▶ Provided passage
- Opening Delimiter -

Monday February 6, 2023

Combined death toll rises above 1,500 after devastating earthquake
From CNN’s Kareem Damanhoury
Collapsed buildings and a damaged vehicle in the Iskenderun district of Hatay, Turkey, on February 6. (Sezgin Pancar/Anadolu Agency/Getty Images)

At least 1,504 people have been killed in Turkey and Syria, and thousands more injured, after a powerful 7.8 magnitude earthquake rocked southern Turkey early Monday.

In Syria, a total of at least 592 people have died, including 371 mostly in the regions of Aleppo, Hama, Latakia and Tartus, according to Syrian state news agency SANA, which also reported 1,089 injuries.

Meanwhile, the "White Helmets" group, officially known as the Syria Civil Defense, also reported at least 221 deaths and 419 injuries in opposition-controlled areas of northwestern Syria.

- Closing Delimiter -

▶ Exercise
According to the report on the earthquake in Turkey and Syria, what is the official name of the "White Helmets" group?

▶ Supplied material

- Opening Delimiter -

Simulation summary

formula	space group	system	functional	remark	result
gas-phase reaction ZrCpMe3 → ZrCpMe2 + Me	-	-	CCSD(T)//PBE0-D3(BJ)	not checked against measurements	bond dissociation enthalpy at 298 K 301.6 kJ/mol
amorphous In-Ga mixed oxide with a molar In-to-Ga ratio of 1:2	-	In atom (with a share of the trapped electrons; neighbours O at 2.08, 2.15, 2.16, 2.23 and 2.30 Å; nearest metal In at 2.72 Å; 5.31 Å from the defect) at interstitial H (charge -1; as a hydroxyl; nearest metals Ga at 2.4 Å, In at 2.5 Å, In at 2.8 Å, Ga at 2.9 Å and Ga at 3.0 Å)	r²SCAN	not checked against measurements; a learned potential made the glass; it may ionize in a larger cell; metals trap two of the electrons, and in HSE06 such forms are almost never as stable as charge +1; without the cell's charged background, about 0.2 eV higher per unit of positive charge; with the core hole its sign may differ	initial-state In 1s binding-energy shift (relative to its element's mean in the defect-free film) -0.51 eV; initial-state In 1s binding-energy shift (relative to the same atom without the defect) -0.35 eV
CaAuIn	Pnma	r2SCAN structure, axes b < a < c	PBEsol + Boltzmann transport with a constant relaxation time	the same calculation in r2SCAN missed its lab check on Hall coefficients for a constant mean free path	ordinary weak-field Hall coefficient at 295 K (negative if electron-like) (field along a) 3.25 ×10⁻¹⁰ m³/C; ordinary weak-field Hall coefficient at 295 K (negative if electron-like) (field along b) -5.73 ×10⁻¹⁰ m³/C; ordinary weak-field Hall coefficient at 295 K (negative if electron-like) (field along c) -3.18 ×10⁻¹⁰ m³/C; ordinary weak-field Hall coefficient at 295 K (negative if electron-like) (averaged over directions) -1.89 ×10⁻¹⁰ m³/C
gaseous SnH3I	-	name: trihydridoiodotin	B2GP-PLYP-D3(BJ)//ωB97X-D3(BJ)	not checked against measurements; probably a little low, as the bonds to iodine come out too short	anion vertical detachment energy 2.08 eV
CH2CCHCCH on Al/Ir-terminated IrAl(110)	-	-	optB88-vdW//rev-vdW-DF2	the same calculation in rev-vdW-DF2 missed its lab check	adsorption energy (negative if bound) -3.39 eV; formation energy (against CH4(g) and H2(g)) 5.85 eV
β-Si3N4(0001) with 6.0 NH2 and 6.0 NH per nm²	-	band of the scissor of CH2 bonded to C and Si (one mode per cell) at the reacting site after the step N-H* + Si(nPr)Cl3 → N-Si(nPr)Cl2* + HCl, 1.5 nm² cell	GGA-PBEsol	not checked against measurements; the product may have lower forms	infrared intensity (per cell, field normal to the surface) 0.3 km/mol
an interstitial O2 molecule in amorphous Ga-Zn oxide (Ga:Zn = 1:2)	-	at a site beside a void where it rests at charge 0 as a triplet O2 molecule, with O bonded to no metal, and O bonded to no metal, Fermi level at the conduction band minimum, against O2 gas	HSE	a learned potential made the glass; not checked against measurements, and a related check on crystals missed; without dispersion; one site in one model	formation energy (charge 0) 1.12 eV; formation energy (charge -2) -0.10 eV
uncovered (111) face of iridium	-	Cl atom (bonded to Ga) of intact adsorbed GaCl3, areal coverage of 0.98 per square nanometer	RPBE ΔSCF on r2SCAN+rVV10 geometries	its lab check passed, but had no case like this; at best metastable, as a reacted form is lower; a charge-transfer final state, so the main line may lie higher	core-level Cl 2p3/2 binding energy (from the Fermi level, calibrated to one measured line) 198.05 eV
amorphous In-Zn mixed oxide with a molar In-to-Zn ratio of 1:2	-	O atom (neighbours Zn at 1.91 Å (which has 3 O), Zn at 1.92 Å (4 O), Zn at 2.05 Å (4 O), In at 2.13 Å (6 O); 2.56 Å from the defect) at an O vacancy holding one H (charge +1; as H on metal; the missing O was bonded to 2 In and 2 Zn; nearest metals Zn at 1.9 Å, In at 2.1 Å, In at 2.3 Å, Zn at 2.9 Å and Zn at 3.5 Å)	r²SCAN	not checked against measurements; a learned potential made the glass; without the cell's charged background, about 0.2 eV higher per unit of positive charge; with the core hole its sign may differ	initial-state O 1s binding-energy shift (relative to its element's mean in the defect-free film) 0.13 eV; initial-state O 1s binding-energy shift (relative to the same atom without the defect) 0.31 eV
interstitial O at the asymmetric 48.9° Σ51 (1 -4 0)/(-10 -2 7) grain boundary in bcc Mo	-	site at rank 115 of 121 in descending stability according to a machine-learned interatomic potential, solute atoms per area 0.81 nm⁻²	PBEsol + Landauer transport	the same calculation in r2SCAN missed its lab check on pure metals' clean boundaries	specific resistance added to the clean boundary's 0.028 fΩ m²; specific resistance 1.01 fΩ m²; mean electron reflection probability (incident from the (1 -4 0) grain) 57.0 %; mean electron reflection probability (incident from the (-10 -2 7) grain) 54.8 %; Landauer conductance per area 0.5530 ×10¹⁵ S/m²
CH3CCHC(CH2)O(ads) on the mixed Sc–Si termination of ScSi(010) (unit cell edges c < a < b)	-	-	rev-vdW-DF2	-	net Bader charge on the adsorbate -1.67 e; work function change on adsorption (one adsorbate per 1.16 nm²) 0.50 eV; highest harmonic wavenumber of the adsorbate 3105 cm-1
amorphous InGaZnO4 of low density (4.75 g/cm³)	-	Zn atom (bonded to 4 O at 1.90 to 2.07 Å), defect-free, quenched sample 6	r2SCAN with semicore states	such values missed their lab check; a learned potential made the glass	quadrupole coupling C_Q of ⁶⁷Zn 22.8 MHz
gaseous [LiH]2	-	name: lithium hydride dimer	B2GP-PLYP-D3(BJ)//ωB97X-D3(BJ)	not checked against measurements; the ion is at best metastable	adiabatic electron affinity (the anion is rearranged) 0.05 eV; anion vertical detachment energy (the anion is rearranged) 1.02 eV
amorphous organosilicate dielectric (SiCOH) containing one -CH3 group per silicon atom (simulated as Si22C22O33H66)	-	one triplet O2 molecule, at the bottleneck in one periodic cell, closest contact 2.43 Å between O of the gas and H of the glass, opening centred 2.02 Å from the nearest atom of the undisturbed structure	rev-vdW-DF2 on r2SCAN+rVV10 geometries	not checked against measurements; the glass is a bond-switching model; the search can miss sites where the gas takes an electron or reacts; a lower path may be missing	barrier to permeation (highest point of the easiest path through the glass, relative to the free gas) 0.18 eV; barrier to diffusion (highest point of the easiest path through the glass, relative to the lowest site) 0.39 eV
the aqueous reaction H2O + SiF3(OAs(OH)2) → As(OH)3 + SiF3(OH)	-	undissociated molecules at 1 mol/L in pure water, no explicit solvent	r2SCAN-D4/SMD//B3LYP-D4	checked against only a few measurements	Gibbs energy of reaction at 25 °C -6.4 kJ/mol
c-BN	-	boron-site nickel, charge q = 0, 2S = 3, n_def = 1×10²⁰ cm⁻³	PBEsol (partly with r2SCAN force constants) + T-matrix and Boltzmann transport	the same calculation in r2SCAN missed its lab check; leaves out scattering by the defect's spin or reorientation; from a small supercell, whose images affect the defect strongly	lattice thermal conductivity at 200 K 567 W/(m K); lattice thermal conductivity at 400 K 326 W/(m K); lattice thermal conductivity at 600 K 272 W/(m K)
third transition state in the aqueous cleavage of the Si-O bond of Si(OH)3-OAl(OH)3⁻ (a cluster model of a silicate of Al) by acid hydrolysis with H3O⁺	-	3 further explicit waters, etchant at 1 mol/L, associative path; at this point: Si-O breaks and H transfer	ωB97M-V/SMD//B3LYP-D4	-	Si-O Wiberg bond order (bond to the leaving group) 0.34; intrinsic atomic orbital charge on the central Si 1.88 e; intrinsic atomic orbital charge on the leaving O -0.87 e
gas-phase reaction InMe(NMe2)2 → InMe(NMe2) + NMe2	-	-	a collision-limit estimate on PBE0-D3(BJ)	not checked against measurements	log10 of an upper bound on the high-pressure rate constant in s⁻¹ (200 °C) -5.7; log10 of an upper bound on the high-pressure rate constant in s⁻¹ (300 °C) -1.3; log10 of an upper bound on the high-pressure rate constant in s⁻¹ (400 °C) 1.8
electron-induced loss of a singly charged iodine cation from gas-phase SnHI leaving neutral SnH and 2 free electrons	-	-	ωB97M-V//ωB97X-D3(BJ)	not checked against measurements	thermochemical threshold energy at 0 K 12.91 eV
Cu2SrGe2	I4/mmm	at the r2SCAN equilibrium geometry	r²SCAN	-	mean Fermi velocity 9.02 ×10⁵ m/s
Si(001)/SiO2 system	-	Si dangling bond (backed by three Si, a centre of the Pb family) near the interface, depth in Si = 1.0 Å, relative to interface 1	HSE	one site in one model; this method failed its lab check	effective correlation energy U (charge 0) 1.08 eV
initially bare bixbyite In2O3(111), after replacing 1.7 O per nm² by S	-	surface area of 1.78 nm² per cell	RPBE//r2SCAN+rVV10	-	shift of the vacuum level from the unmodified surface (against the potential deep in the slab) 0.30 eV
the reaction Al(CH3CH(CH2)CH3)(acac)* → Al(acac)* + CH3CH(CH2)CH3* on Al/Sc-terminated Al3Sc(111)	-	acac: acetylacetonate	harmonic transition-state theory on r2SCAN+rVV10//rev-vdW-DF2	the same calculation in rev-vdW-DF2 missed its lab check on barriers	log10 of the forward rate constant in s⁻¹ (200 °C) 1.3; log10 of the forward rate constant in s⁻¹ (300 °C) 3.5; log10 of the forward rate constant in s⁻¹ (400 °C) 5.0; log10 of the backward rate constant in s⁻¹ (300 °C, per site at unit coverages) 6.9
dissociation of adsorbed HCOO into adsorbed CO2 and H on Ru(10-15)	-	-	harmonic transition-state theory on optB88-vdW//rev-vdW-DF2	the same calculation in rev-vdW-DF2 missed its lab check on barriers	log10 of the forward rate constant in s⁻¹ (200 °C) 1.2; log10 of the forward rate constant in s⁻¹ (300 °C) 3.2; log10 of the forward rate constant in s⁻¹ (400 °C) 4.6; log10 of the backward rate constant in s⁻¹ (300 °C, per site at unit coverages) 4.1
non-crystalline SiO2 with 4.1 surface OH groups per square nanometer	-	reaction O-H* + Mo(NtBu)2(NMe2)2 → O-Mo(NtBu)2(NMe2)* + HNMe2 (Mo(NtBu)2(NMe2)2 = bis(tert-butylimido)bis(dimethylamido)molybdenum) at a full inhibitor layer of bis(dimethylamino)dimethylsilane (bound by SiMe2(NMe2)2 + H* → SiC4H12N* + C2H7N; 2.1 per nm²), less one molecule per cell,, A = 1.45 nm² per cell	optB88-vdW//r2SCAN+rVV10	not checked against measurements; one patch of a glass that a learned potential made; the reference layer relaxed to a lower form; the slab has a lower form	reaction energy (from the separated reactants to the adsorbed products) -1.62 eV; reaction energy (from the separated reactants to the separated products) -1.01 eV
single gas-phase pair of neutral Na and Ge atoms	-	lowest electronic state found, unrestricted calculation	scalar-relativistic LDA	unlike r2SCAN's	net number of unpaired spins (1.3 Å apart) 1
amorphous 1:1:4 indium-gallium-zinc oxide	-	O atom (bonded to 4 Zn; 3.29 Å from the defect) at interstitial H (charge +1; as a hydroxyl; nearest metals Zn at 2.5 Å, Zn at 2.5 Å, Zn at 2.6 Å, Zn at 2.7 Å and Ga at 3.2 Å)	LAK on r2SCAN geometries	such values missed their lab check; a learned potential made the glass	quadrupole coupling C_Q of ¹⁷O -1.38 MHz
layer of O adatoms on the (110) surface of NiAl with mixed Al-Ni termination	-	in-plane cell area 0.94 nm²	r2SCAN+rVV10//rev-vdW-DF2	not checked against measurements; lies above a mixture of thinner and denser layers in rev-vdW-DF2	mean formation energy per adsorbate (6.4 per nm², against O2(g)) -3.64 eV
Si adatom on CaSi(010) (CrB-type, Ca-terminated)	-	most stable bulk-truncated termination	r²SCAN	not checked against measurements; uses lower magnetic states in which it wasn't relaxed	effective formation energy (against the bulk, stoichiometric crystal at 300 °C) 0.54 eV
electron-induced loss of a singly charged hydrogen cation from gas-phase MoH2F2 leaving neutral MoHF2 and 2 free electrons	-	-	r2SCAN-D4//ωB97X-D3(BJ)	not checked against measurements; a ground state's spin is unsure	thermochemical threshold energy at 0 K 16.25 eV
prereaction complex for the ligand exchange GaF3(g) + Al(CH3)2Cl(g) → GaClF2(g) + Al(CH3)2F(g)	-	spin-zero state	ωB97M-V//ωB97X-D3(BJ)	not checked against measurements	enthalpy at 298 K relative to the separated reactants -177.7 kJ/mol
gas-phase dissociation Ru(allyl)I(CO)2 → RuI(CO)2 + allyl	-	-	ωB97M-V//ωB97X-D3(BJ)	not checked against measurements	bond dissociation energy at 0 K 2.46 eV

- Closing Delimiter -

▶ Result of the task
The Syria Civil Defense.